Time as Commodity? We can Only Waste Time If It has Value

By: Lara

One of the things I was struck by these readings and even in some posts is the consistent reference of time in capitalist terms. The idea of “spending” time or “saving time” is directly a reference to some sort of applied value, notably in reference to a societal paradigm where value is assigned in the context of monetary value either primary or secondary.

In the Culture of Waste, Bauman writes, “Benjamin Franklin’s discovery that ‘time is money’ was an accolade for time: time is a value, time is important, something to be cherished and cared for, just as your capital investments are.” Even in Maister’s piece, time “wasted” is always in direct relation to a service or perceived service being rendered, and is framed in a direct consumer/provider frame.

I couldn’t help but think back to the beginning of the semester when we were talking of the topic of waste itself- as something that has lost its assigned value- something that no longer has a place- something that no longer has a use towards anything- something that no longer has any sort of assigned value- something that is pushed towards the margins.

The idea of “wasting time” seems to be a notion that has only gained strength with the perpetuation of industrialized and post-industrialized ideals. Time becomes a commodity, and if that time does not have an assigned value, it becomes “wasted”. Thus boredom and “wasted time” are temporal equivalents of dross-capes and terrain vagues- the marginal spaces of time that are considered useless and wasteful, because they have not been assigned any sort of societal and thus any sort of direct or indirect monetary value. Oftentimes this notion also seems applied in the context of academia and the idea of a career- time is often considered wasted if someone is not working to further a career, or some sort of advancement. Industrialized and post-industrialized societies rely on constant advancement and the same goes for time. In this context, time seems to exist as a commodity- to be traded and bartered and saved, much in the way a bank would hoard currency.



  cindypound wrote @

very well said. i’ve been thinking about this same thing. how time and what we are “supposed” to be doing with it is informed by a set of classifications that are subjective, and as you point out, the result of a capitalist framework imposed upon our temporal experience and that have at their root this core idea of productivity/use/monetary value. its interesting to think about the fact that time as we know it is a system that was created…minutes, seconds, etc. – these are invented increments that somehow we – collective humanity – all have managed to sync up to. although there are certainly some cultural variants within. new yorkers have a much different relationship with time than say, members of a mountain tribe in new guinea. you go to other parts of the world – heck, even other cities here in the US – and folks are even physically moving at a different speed. as if they have all the time in the world! vs. the proverbial “new york minute”.
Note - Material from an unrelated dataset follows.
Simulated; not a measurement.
{"series": "A free film of a compound in the phase polar orthorhombic (Pca2₁) with (111) faces, 8 layers of cations thick, at its crystal's own lattice, with 4 × (H2O taken up) on each face of the cell", "what_changes": "the compound", "about": "These values are gathered from the members' own records, and the series may have further members that aren't given here. A pair of members is compared in the methods that have both. The methods disagree on it if two put it in opposite orders, each by more than any stated margin, and it's otherwise too close to tell if one is within that margin. Signs are counted likewise. A percentage is null where the mean size is within the margin. Agreement between methods doesn't show that they're right.", "quantities": [{"quantity": "the film's energy over the compound's usual crystal, against free H2O at 0 K, in meV per cation", "methods_and_checks": ["Single points, in VASP unless another code is named, on r²SCAN+rVV10 structures that the learned potential PET-MAD searched, at 0 K with static nuclei. One-shot HSE06 is HSE06's energy and levels on r²SCAN+rVV10's orbitals, without self-consistency. r²SCAN+rVV10's adsorption energies of water, with no vibrations, against 10 heats measured on oxides' powders: 39% off on average (our mark is 25%), and 10 are too large in size; the changes between them are 60% off (mark 50%), and 26 of 33 go the right way. This missed our marks. r²SCAN+rVV10's adsorption energies of water and ammonia, with no vibrations, against 6 from thermal desorption off single faces of TiO2 and MgO: 24% off on average (our mark is 25%), and 5 are too large in size; the changes between them are 40% off (mark 50%), and 6 of 6 go the right way. This met our marks. r²SCAN+rVV10's surface energies with water, against 7 measured on powders: 62% off on average (our mark is 25%), and 0 are too large in size; the changes between them are 92% off (mark 50%), and 14 of 17 go the right way. This missed our marks. A search with twice the effort, from another seed, found a lower form, by over 0.02 J/m², in 4 of 34 films with an ending or moved ions that keep their phase. The largest gain was 0.09 J/m², or 8% of their mean surface energy."], "members": [{"member": "HfO2", "note": "Its faces have over 11 μC/cm² of uncancelled charge. Some of its molecules are on no cation, and its levels depend on how those are turned, so they aren't compared.", "r²SCAN+rVV10": 39.9, "r²SCAN": 46.5, "PBEsol": 33.8, "LDA": -32.8, "one-shot HSE06": 73.7}, {"member": "ZrO2", "note": "Its faces have over 11 μC/cm² of uncancelled charge. Some of its molecules are on no cation, and its levels depend on how those are turned, so they aren't compared.", "r²SCAN+rVV10": 18.7, "r²SCAN": 25.8, "PBEsol": 17.8, "LDA": -50.3, "one-shot HSE06": 57.3}, {"member": "Hf0.5Zr0.5O2", "note": "Its faces have over 11 μC/cm² of uncancelled charge. Some of its molecules are on no cation, and its levels depend on how those are turned, so they aren't compared.", "r²SCAN+rVV10": 24.1, "r²SCAN": 31.5, "PBEsol": 21.3, "LDA": -46.5, "one-shot HSE06": 63.1}], "agreement": {"margin": 3.0, "all methods": {"on_each_member's_sign": {"agree": 0, "disagree": 3}, "on_each_pair's_order": {"agree": 3, "disagree": 0}}, "r²SCAN against r²SCAN+rVV10": {"on_each_member's_sign": {"agree": 3, "disagree": 0}, "on_each_pair's_order": {"agree": 3, "disagree": 0}, "mean_difference": 7.03, "mean_absolute_difference_as_percent_of_the_mean_size": 25.5, "mean_absolute_difference_in_changes_between_members_as_percent_of_their_mean_size": 3.8}, "PBEsol against r²SCAN+rVV10": {"on_each_member's_sign": {"agree": 3, "disagree": 0}, "on_each_pair's_order": {"agree": 3, "disagree": 0}, "mean_difference": -3.27, "mean_absolute_difference_as_percent_of_the_mean_size": 11.9, "mean_absolute_difference_in_changes_between_members_as_percent_of_their_mean_size": 24.5}, "LDA against r²SCAN+rVV10": {"on_each_member's_sign": {"agree": 0, "disagree": 3}, "on_each_pair's_order": {"agree": 3, "disagree": 0}, "mean_difference": -70.8, "mean_absolute_difference_as_percent_of_the_mean_size": 256.7, "mean_absolute_difference_in_changes_between_members_as_percent_of_their_mean_size": 17.5}, "one-shot HSE06 against r²SCAN+rVV10": {"on_each_member's_sign": {"agree": 3, "disagree": 0}, "on_each_pair's_order": {"agree": 3, "disagree": 0}, "mean_difference": 37.1, "mean_absolute_difference_as_percent_of_the_mean_size": 134.7, "mean_absolute_difference_in_changes_between_members_as_percent_of_their_mean_size": 24.5}}}, {"quantity": "the energy of the change from the bare film, against free H2O at 0 K, in eV for each (H2O taken up)", "methods_and_checks": ["Single points, in VASP unless another code is named, on r²SCAN+rVV10 structures that the learned potential PET-MAD searched, at 0 K with static nuclei. One-shot HSE06 is HSE06's energy and levels on r²SCAN+rVV10's orbitals, without self-consistency. r²SCAN+rVV10's adsorption energies of water, with no vibrations, against 10 heats measured on oxides' powders: 39% off on average (our mark is 25%), and 10 are too large in size; the changes between them are 60% off (mark 50%), and 26 of 33 go the right way. This missed our marks. r²SCAN+rVV10's adsorption energies of water and ammonia, with no vibrations, against 6 from thermal desorption off single faces of TiO2 and MgO: 24% off on average (our mark is 25%), and 5 are too large in size; the changes between them are 40% off (mark 50%), and 6 of 6 go the right way. This met our marks. r²SCAN+rVV10's surface energies with water, against 7 measured on powders: 62% off on average (our mark is 25%), and 0 are too large in size; the changes between them are 92% off (mark 50%), and 14 of 17 go the right way. This missed our marks. A search with twice the effort, from another seed, found a lower form, by over 0.02 J/m², in 4 of 34 films with an ending or moved ions that keep their phase. The largest gain was 0.09 J/m², or 8% of their mean surface energy."], "members": [{"member": "HfO2", "note": "Its faces have over 11 μC/cm² of uncancelled charge. Some of its molecules are on no cation, and its levels depend on how those are turned, so they aren't compared.", "r²SCAN+rVV10": -1.338, "r²SCAN": -1.189, "PBEsol": -1.178, "LDA": -1.577, "one-shot HSE06": -1.011}, {"member": "ZrO2", "note": "Its faces have over 11 μC/cm² of uncancelled charge. Some of its molecules are on no cation, and its levels depend on how those are turned, so they aren't compared.", "r²SCAN+rVV10": -1.264, "r²SCAN": -1.119, "PBEsol": -1.122, "LDA": -1.523, "one-shot HSE06": -0.963}, {"member": "Hf0.5Zr0.5O2", "note": "Its faces have over 11 μC/cm² of uncancelled charge. Some of its molecules are on no cation, and its levels depend on how those are turned, so they aren't compared.", "r²SCAN+rVV10": -1.302, "r²SCAN": -1.155, "PBEsol": -1.155, "LDA": -1.552, "one-shot HSE06": -0.985}], "agreement": {"margin": 0.03, "all methods": {"on_each_member's_sign": {"agree": 3, "disagree": 0}, "on_each_pair's_order": {"agree": 1, "disagree": 0, "too_close_to_tell": 2}}, "r²SCAN against r²SCAN+rVV10": {"on_each_member's_sign": {"agree": 3, "disagree": 0}, "on_each_pair's_order": {"agree": 3, "disagree": 0}, "mean_difference": 0.147, "mean_absolute_difference_as_percent_of_the_mean_size": 11.3, "mean_absolute_difference_in_changes_between_members_as_percent_of_their_mean_size": 5.4}, "PBEsol against r²SCAN+rVV10": {"on_each_member's_sign": {"agree": 3, "disagree": 0}, "on_each_pair's_order": {"agree": 2, "disagree": 0, "too_close_to_tell": 1}, "mean_difference": 0.15, "mean_absolute_difference_as_percent_of_the_mean_size": 11.5, "mean_absolute_difference_in_changes_between_members_as_percent_of_their_mean_size": 24.3}, "LDA against r²SCAN+rVV10": {"on_each_member's_sign": {"agree": 3, "disagree": 0}, "on_each_pair's_order": {"agree": 1, "disagree": 0, "too_close_to_tell": 2}, "mean_difference": -0.249, "mean_absolute_difference_as_percent_of_the_mean_size": 19.2, "mean_absolute_difference_in_changes_between_members_as_percent_of_their_mean_size": 27.0}, "one-shot HSE06 against r²SCAN+rVV10": {"on_each_member's_sign": {"agree": 3, "disagree": 0}, "on_each_pair's_order": {"agree": 1, "disagree": 0, "too_close_to_tell": 2}, "mean_difference": 0.315, "mean_absolute_difference_as_percent_of_the_mean_size": 24.2, "mean_absolute_difference_in_changes_between_members_as_percent_of_their_mean_size": 35.1}}}, {"quantity": "the polar shift in the film's middle, as a percentage of the crystal's", "methods_and_checks": ["Single points, in VASP unless another code is named, on r²SCAN+rVV10 structures that the learned potential PET-MAD searched, at 0 K with static nuclei. One-shot HSE06 is HSE06's energy and levels on r²SCAN+rVV10's orbitals, without self-consistency. It hasn't been checked against measurements. A search with twice the effort, from another seed, found a lower form, by over 0.02 J/m², in 4 of 34 films with an ending or moved ions that keep their phase. The largest gain was 0.09 J/m², or 8% of their mean surface energy. With hydrogen on the faces, the levels depend on which of several nearly tied arrangements is lowest. In 33 of our first 94 watered films with several forms, those within 0.1 eV of each other differed by over 0.5 eV in the vacuum's step, and by up to 1.9 eV, or 30% of an ionisation energy."], "members": [{"member": "HfO2", "note": "Its faces have over 11 μC/cm² of uncancelled charge. Some of its molecules are on no cation, and its levels depend on how those are turned, so they aren't compared.", "r²SCAN+rVV10": 74.0}, {"member": "ZrO2", "note": "Its faces have over 11 μC/cm² of uncancelled charge. Some of its molecules are on no cation, and its levels depend on how those are turned, so they aren't compared.", "r²SCAN+rVV10": 71.0}, {"member": "Hf0.5Zr0.5O2", "note": "Its faces have over 11 μC/cm² of uncancelled charge. Some of its molecules are on no cation, and its levels depend on how those are turned, so they aren't compared.", "r²SCAN+rVV10": 75.0}]}]}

i’ve been having a hard time figuring out how to classify “wasted time” on the site map this week because the classifications feel more subjective to me than the wasted objects classifications. seems its in a way easier to agree on what is physical waste than temporal waste…or maybe those are my own biases coming to the fore….

  jen rhee wrote @

So true — I had many of the same thoughts while reading the Strasser. I’m not a Marx expert, but it made me think specifically about labor theories of value (in which the value of a commodity is determined by the labor-time spend producing it).

Strasser’s case study on household labor and efficiency was an interesting read within this framework. How do we determine value in our post-industrial societies, where convenience, efficiency, and instant gratification are key? What’s the value of the labor-time required to *use* a commodity product versus the labor-time required to *produce* that same commodity? I’m really interested in how conceptions of value have shifted over time (and I guess conversely, how conceptions of time have changed in value)

  jessica wrote @

This, too, is a terrific conversation that powerfully illustrates how pervasive one particular conception of time is in our daily lives. So in the face of what you all describe so eloquently here, I would simply ask, are there opportunities for imagining/conceiving time and value in non-economic terms? And why would this be worthwhile?